If you’re planning to use the money as a home down payment in the next 12 months….

If you plan to use the money in the foreseeable future, but don’t have a firm date for when you’d like to use it, then you’ll want to put this cash in a high-yield savings account. This way, your chunk of money earns as much interest as it possibly can over time. And while current interest rates on high-yield savings accounts aren’t terribly exciting, at minimum, your chunk of money will earn as much interest as it can over time, but you’ll still have quick access to it.

I recommend high-yield savings for goals like homeownership or a new car over a short term CD or money market account because these tie up your money for a certain amount of time…like a year or more. When shopping for the largest and most expensive purchases of a lifetime, (e.g. house and car), you never know when the perfect home will pop up on the market. You want to be ready when it does, so it’s important to keep your money easily accessible.

If you’re planning to use the money for a trip this fall or a new back-to-school wardrobe for you (or your kids)…

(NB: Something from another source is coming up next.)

{"compound": "Bi(0001) on LiTaO3(11−20) (lithium niobate structure)", "method": "ML-r2SCAN+rVV10", "remark": "this method failed a lab check", "ideal work of separation (W_sep) [J m⁻²]": 0.35}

If you’ve got big plans in the near-term for your summer hustle money, it’s best to keep it in your checking account, or the savings account tied to your checking account. Putting it somewhere new (like in an investment or high-yield savings account) doesn’t really have any benefit or purpose.

However, if you’re the type (like me) who can’t resist touching all your hard-earned cash, I suggest trying a savings app like Mint to help keep track of your budget and day-to-day spending. 

These savings apps also sync with your checking account to sneak little bits of money away on your behalf. For example, if you spend $3.01 on your morning latte, you could set the app to sneak that .99 cents round up away into your app savings.

This way, you can continue saving with ease, but won’t be tempted to dip into the funds when something strikes your fancy.

If you’re planning to save the money to beef up your emergency fund….

There’s a lot of content online about whether you should keep your emergency fund money in a savings account or a non-retirement investing account. I’m in the second camp and here’s why: interest rates are abysmal. (Imagine clapping hand emojis in between all those words…that’s how strongly I feel about it.) Statistically, you’ll earn way more money in the stock market (the stock market has an average rate of return of 10%.) Again, this is an average and performance isn’t guaranteed. Each year is different.

But imagine, for example, things go well and you earn an average return of 7% between now and next summer on your $5,000 nest egg. By not adding anything else to the account, you could have an extra $350 in your bank account by the time next summer hustle season rolls around. 

If you don’t touch the money and truly hold onto it for an emergency, you could have $5,724.00 in your account the summer after next, if you assume the same average rate of return. At most, a high yield savings account with an interest rate of 2.2% would only net you an additional $222 by summer after next

For money that you’re planning to just sit on, I think investing to try and maximize the amount is the way to go. 

A final note to consider

There’s something important to consider when deciding if investing your emergency fund is right for you: risk. There’s always the risk the market could dip and you lose some of your money. Leave it in there long enough and the market should recover, but if an unexpected expense pops up you could end up with less cash for your emergency.

Ultimately, it’s a personal decision and you have to decide for yourself how much risk tolerance you have and how much money you can stomach to lose. No risk, no reward. 

Summer is the best time to side hustle – the days are longer, most people have more free time, and the pace of things just slows down a little so you can focus on something outside of work and you day-to-day life. Put your money in a place that works as hard as you did this season, and set yourself up for long-term financial success.